Government Statistician, Professor Samuel Kobina Annim, says there is a need for the auditing of existing policy documents to reflect national data statistics.

Speaking on JoyFM’s Super Morning Show, he stressed the need for government and its agencies to use data produced by the Statistical Service to address teething socio-economic issues in the country.

He said the focus on broad aggregates prevents state actors from addressing socio-economic problems right from the causal factors leading to poor allocation of funds and the slow progress of the country.

“Unfortunately as a country, we’re focused only on the aggregates. So everybody in Ghana talks about the inflation rate being 38.1%, but how many of us have clarity in our minds in terms of the 13 divisions in terms of the regional inflation rate, in terms of inflation for locally produced items and inflation for imported items?

“I go strongly on that and say anytime you focus on the national figures, you’re just reporting progress rather than how we can do well with a particular statistic. So it is about time we ask ourselves; what are the disaggregates? What are the trends? And how do they inform the policies that we make?” he said.
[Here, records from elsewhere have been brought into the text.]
{"formula": "Cs4CeNp3Se8", "sg": "R-3m, No. 166", "xc": "r²SCAN+rVV10", "neptunium 5f occupation number per atom": 4.2, "centre of gravity of the occupied Np 5f states with respect to the top of the valence band [eV]": -0.73, "selenium 4p occupation number per atom": 4.8, "centre of gravity of the occupied Se 4p states with respect to the top of the valence band [eV]": -2.80}
{"formula": "YPd5As2", "sg": "Immm", "xc": "DFT (r2SCAN)", "interband ε2 at 0.5 eV": 75, "interband ε2 at 0.75 eV": 43, "interband ε2 at 1 eV": 31, "interband ε2 at 1.25 eV": 27, "interband ε2 at 1.5 eV": 21, "interband ε2 at 2 eV": 14}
Simulation summary

Pt6AuGa (P4/mmm); r²SCAN; EFG Vzz (Ga): -1.56 ×10²¹ V/m²; η of the EFG at Ga: 0.00; absolute value of the nuclear quadrupole coupling constant of gallium: 6.46 MHz; highest Ga NQR frequency: 3.23 MHz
DFT results

AM05 gives Au5CuBi [P4/mmm, no. 123] a density of states within about 0.4 eV of the Fermi level of 0.351 states/eV per atom.
PBEsol predicts that Sr2CdPAs [Cmc2_1, no. 36] has a hole mass (harmonic mean over directions) of 0.285 m_e, a shear modulus (Hill average) of 28.96 GPa, a Young's modulus (Hill average) of 72.02 GPa, a Poisson's ratio (Hill average) of 0.243 and a longitudinal speed of sound in a polycrystal of 4.203 km/s.
r²SCAN gives a substitutional La impurity at the Y site (site 1 of 2) in Y6GaTe5 [C2/m, no. 12] (site fraction 1/18) a lattice constant a of 7.549 Å, a lattice constant b of 13.09 Å, a lattice constant c of 7.544 Å, a mean distance from the doped site to its 6 nearest neighbours of 3.191 Å and a change in volume per atom of 0.877 %.
MS-PBEl gives Mg2Pd3Sb [P-3m1, no. 164] a density of states within about 0.4 eV of the Fermi level of 0.362 states/eV per atom.
HSEsol predicts that Sr4Fe4O11 [Cmmm] (remark: not the ground state) has a density of states within about 0.4 eV of the Fermi level of 0.003 states/eV per atom and a largest spin moment on one atom of 4.060 μB. Measurements on it find an ordered moment of 3.55 μB (for Fe, the largest, as the other Fe site stays paramagnetic).
PBEsol gives Mn3V3Si2 [Pn-3m, no. 224] (remark: doubtful) a density of 6.604 g/cm³, a mean distance to the nearest neighbour of 2.481 Å, a lattice constant a of 5.729 Å, a mean distance from Mn to its 8 nearest neighbours of 2.481 Å and a mean distance from V to its 8 nearest neighbours of 2.481 Å.
r2SCAN+D4 gives a neutral Sr vacancy in BaSrSiO4 [P2_1/m, no. 11] (28-site supercell) a net spin moment of the cell of 2 μB and a largest spin moment on one atom of 0.553 μB.
HSE06 gives Te substituting for Se in Ag2HgSiS2Se2 [C2] (1 in 8) (remark: doubtful: it includes the strain energy of another functional's geometry) a substitution energy of 0.45 eV.
HSE06@PBE predicts that a 2D form of CdCl2-type cadmium bromide (3-layer stack) has an ionization energy of 7.97 eV.
PBEsol predicts that LaYCu4Si4 [Cmmm, no. 65] has a calculated band gap of 0.00 eV.
SCAN+rVV10 gives a neutral H interstitial defect in Cs2MoF6 [P-3m1, no. 164] (27-site supercell) a net spin moment of the cell of 7 μB and a largest spin moment on one atom of 2.112 μB.
r2SCAN+SOC gives the (100) surface of HfMoGe [Pnma, no. 62] (10.4-Å-thick slab) (remark: doubtful: it includes the strain energy of another functional's geometry) a surface energy of 2.87 J/m2.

Professor Annim added that while it is expected of ministries to use data produced by the Statistical Service to audit their policy documents and measure their progress, they have failed to do so.

This he says is what has informed the Service’s decision to voluntarily do an audit of various ministerial policy documents to peg their progress.

“And again this is not happening as a country and this is what the Ghana Statistical Service has started doing.

“We pick a particular ministry’s medium-term or long-term plan and once we release any data set be it the demographic and health survey, be it the census, or any data that we collect, we go back to the policy document and say that this is where we are.

“Again this initiative should not come from Ghana Statistical Service this initiative should come from the ministries because they have developed medium-term or long-term ministry-level plans so they should work with us and say that given this data that you have collected can we benchmark where we are?

“What were the interventions that we put in? Why were we able to achieve it in this context and why were we not able to achieve it in another context?” he said.